🤖 AI Summary
To address the challenge that Slot Attention struggles to align slots with whole objects—rather than local parts—in real-world images, this paper proposes a text-guided generative slot learning framework. We first reinterpret a pretrained diffusion decoder as a semantic mask generator and jointly optimize object-level slot representations and image-text alignment within the diffusion reconstruction space. This enables weakly supervised semantic alignment, unifying segmentation, generation, and attribute prediction into a single multi-task model. Crucially, our method requires no pixel-level annotations, relying solely on image–text pairing signals. On the PASCAL VOC and COCO object discovery benchmarks, it achieves mIoU improvements of 35% and 10% over prior state-of-the-art methods, respectively, and sets a new record for FID among slot-based approaches. Moreover, its weakly supervised segmentation performance surpasses existing language-guided and dedicated weakly supervised models.
📝 Abstract
Slot attention aims to decompose an input image into a set of meaningful object files (slots). These latent object representations enable various downstream tasks. Yet, these slots often bind to object parts, not objects themselves, especially for real-world datasets.

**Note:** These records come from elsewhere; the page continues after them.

DFT results

Within DFT-HSE06, a substitutional iron impurity at the chromium site (FeCr) in C15 NbCr2 [#227] (1 of 16 replaced) is found to have a density of states within about 0.4 eV of the Fermi level of 0.663 states/eV per atom.

A15 Nb3Ir was studied in HISS, where its density of states within about 0.4 eV of the Fermi level equals 0.444 states/eV per atom.

Within SOGGA11, a substitutional zinc impurity at the aluminum site (ZnAl) in MoSi2-type Au2Al [#139] (1 of 16 replaced) is found to have a density of states within about 0.4 eV of the Fermi level of 0.256 states/eV per atom.

Within DFT-PBEsol, a neutral yttrium vacancy defect (VY) (14-fold site) in Y3Si [#62] (cell size N_atoms = 32) is found to have a density of states within about 0.4 eV of the Fermi level of 1.279 states/eV per atom.

Within DFT-r2SCAN, TaCo4Ag [#216] is found to have a density of states within about 0.4 eV of the Fermi level of 0.960 states/eV per atom, a spin polarisation near the Fermi level of -53.89 % and a largest spin moment on one atom of 1.582 μB.

Within r2SCAN+rVV10, Sc3Ni2Ga [#123] is found to have a density of states within about 0.4 eV of the Fermi level of 0.612 states/eV per atom.

A substitutional silver impurity at the copper site (AgCu) (site 1 of 4) in Mg3YCu8 [#8] (1 of 24 replaced) was studied in DFT-HSE06, where its density of states within about 0.4 eV of the Fermi level equals 0.381 states/eV per atom.

BaLaPd2P2 [#12] was studied in vdW-DF-C09, where its density of states within about 0.4 eV of the Fermi level equals 0.328 states/eV per atom.

Within DFT-PBEsol, LaYSi2 [#38] is found to have a density of states within about 0.4 eV of the Fermi level of 0.647 states/eV per atom, a shear modulus (Hill average) of 54.25 GPa, a Young's modulus (Hill average) of 132.8 GPa, a highest zone-centre vibration of the computed cell of 350.1 cm⁻¹, an energy of mixing from LaSi and YSi in the Cmcm structure of 36.79 meV/atom and a Poisson's ratio (Hill average) of 0.224.

Within DFT-r2SCAN, La5As4Sb [#71] is found to have a density of states within about 0.4 eV of the Fermi level of 0.105 states/eV per atom.

Mn substituting for Mo in TaMoSi [P-62m] (1 in 9) was studied in r2SCAN+rVV10, where its density of states within about 0.4 eV of the Fermi level equals 0.319 states/eV per atom.

A substitutional manganese impurity at the titanium site (MnTi) (site 5 of 5) in HfTi5C2N4 [#25] (1 of 20 replaced) was studied in DFT-HSE06, where its density of states within about 0.4 eV of the Fermi level equals 0.252 states/eV per atom, its spin polarisation near the Fermi level equals -5.10 %, its net spin moment of the cell equals 4.111 μB and its largest spin moment on one atom equals 4.179 μB.

Within DFT (LDA), HfZrPt12Ag2 [I4/mmm] is found to have a density of states within about 0.4 eV of the Fermi level of 0.791 states/eV per atom.

Within vdW-DF3-opt2, Nb5As4 [#87] is found to have a density of states within about 0.4 eV of the Fermi level of 0.451 states/eV per atom.

Within DFT-HSE06, a neutral iridium vacancy defect (VIr) in SrIrZnGa [#160] (cell size N_atoms = 32) is found to have a density of states within about 0.4 eV of the Fermi level of 0.383 states/eV per atom.

Within GFN1-xTB (tight binding), a substitutional vanadium impurity at the niobium site in NbS [#164] (1 of 18 replaced) is found to have a density of states within about 0.4 eV of the Fermi level of 1.747 states/eV per atom.

HfFeRhIn [F-43m] was studied in DFT-PBEsol, where its density of states within about 0.4 eV of the Fermi level equals 0.444 states/eV per atom.

Cl substituting for Se (site 1 of 2) in Y4ZnSe3 [I4/mmm] (1 in 12) was studied in DFT (LDA), where its density of states within about 0.4 eV of the Fermi level equals 0.491 states/eV per atom.

Within TM, BaLa8Ir4 [#12] is found to have a density of states within about 0.4 eV of the Fermi level of 0.931 states/eV per atom.

A neutral selenium-on-tungsten antisite (SeW) (next to 5 S and 1 Se) in TaW3S7Se [#6] (cell size N_atoms = 24) was studied in TASK, where its density of states within about 0.4 eV of the Fermi level equals 0.312 states/eV per atom.

Within DFT-PBEsol, a substitutional bismuth impurity at the lead site (BiPb) in PbRu2TiO6 [#146] (1 of 4 replaced) is found to have a density of states within about 0.4 eV of the Fermi level of 0.568 states/eV per atom, a spin polarisation near the Fermi level of -33.89 %, a net spin moment of the cell of 6.826 μB and a largest spin moment on one atom of 0.600 μB.

Within GAM, a neutral vanadium vacancy defect (Va_V) (site 1 of 2) in V2Mn4GeSi [#123] (cell size N_atoms = 32) (remark: doubtful) is found to have a density of states within about 0.4 eV of the Fermi level of 0.658 states/eV per atom, a spin polarisation near the Fermi level of -39.90 %, a net spin moment of the cell of 13.04 μB and a largest spin moment on one atom of 2.003 μB.

Within vdW-DF-cx, a substitutional platinum impurity at the copper site (PtCu) (site 2 of 2) in famatinite-type Cu3SbSe4 (1 of 12 replaced) is found to have a density of states within about 0.4 eV of the Fermi level of 0.440 states/eV per atom.

Within vdW-DF3-opt1, a neutral sulfur vacancy defect (VS) (site 4 of 5) in Hf2TaS5Te [#156] (cell size N_atoms = 36) is found to have a density of states within about 0.4 eV of the Fermi level of 0.469 states/eV per atom.

A substitutional cadmium impurity at the gold site (CdAu) (site 1 of 3) in Ba4SrAu5 [#123] (20% Cd doping) was studied in r2SCAN+SOC, where its density of states within about 0.4 eV of the Fermi level equals 0.718 states/eV per atom.

Within DFT (LDA), a neutral lithium interstitial (Li_i) in Ag3As2O8 [#2] (cell size N_atoms = 26) is found to have a density of states within about 0.4 eV of the Fermi level of 0.313 states/eV per atom.

Within DFT-r2SCAN, Mg2IrCuO6 [#146] is found to have a density of states within about 0.4 eV of the Fermi level of 0.566 states/eV per atom.

Within vdW-DF, a neutral platinum vacancy defect (VPt) (next to 6 In, 4 Pd and 2 Pt) in PtPdIn [#12] (cell size N_atoms = 36) is found to have a density of states within about 0.4 eV of the Fermi level of 0.368 states/eV per atom.

Within DFT-HSE06, a neutral gallium vacancy defect (VGa) (5-fold site) in CaZnGa3 [#119] (cell size N_atoms = 25) is found to have a density of states within about 0.4 eV of the Fermi level of 0.266 states/eV per atom.

Within rVV10, a substitutional chlorine impurity at the sulfur site (ClS) (site 4 of 8) in Ta2NbWS8 [#156] (1 of 32 replaced) is found to have a density of states within about 0.4 eV of the Fermi level of 0.476 states/eV per atom.

Within DFT-PBEsol, a neutral tantalum vacancy defect (VTa) in Ti2NbTa2C5 [#166] (cell size N_atoms = 40) is found to have a density of states within about 0.4 eV of the Fermi level of 0.280 states/eV per atom.

A neutral Ni-on-Ge antisite (9-fold site) in Sc3Ni4Ge4 [Immm] (33-atom cell) was studied in DFT-PBEsol (remark: doubtful: the average over energy may be far from the value at the Fermi level itself, and can even change the other way), where its density of states within about 0.4 eV of the Fermi level equals 0.598 states/eV per atom.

To address this, we introduce Guided Latent Slot Diffusion - GLASS, an object-centric model that uses generated captions as a guiding signal to better align slots with objects. Our key insight is to learn the slot-attention module in the space of generated images. This allows us to repurpose the pre-trained diffusion decoder model, which reconstructs the images from the slots, as a semantic mask generator based on the generated captions. GLASS learns an object-level representation suitable for multiple tasks simultaneously, e.g., segmentation, image generation, and property prediction, outperforming previous methods. For object discovery, GLASS achieves approx. a +35% and +10% relative improvement for mIoU over the previous state-of-the-art (SOTA) method on the VOC and COCO datasets, respectively, and establishes a new SOTA FID score for conditional image generation amongst slot-attention-based methods. For the segmentation task, GLASS surpasses SOTA weakly-supervised and language-based segmentation models, which were specifically designed for the task.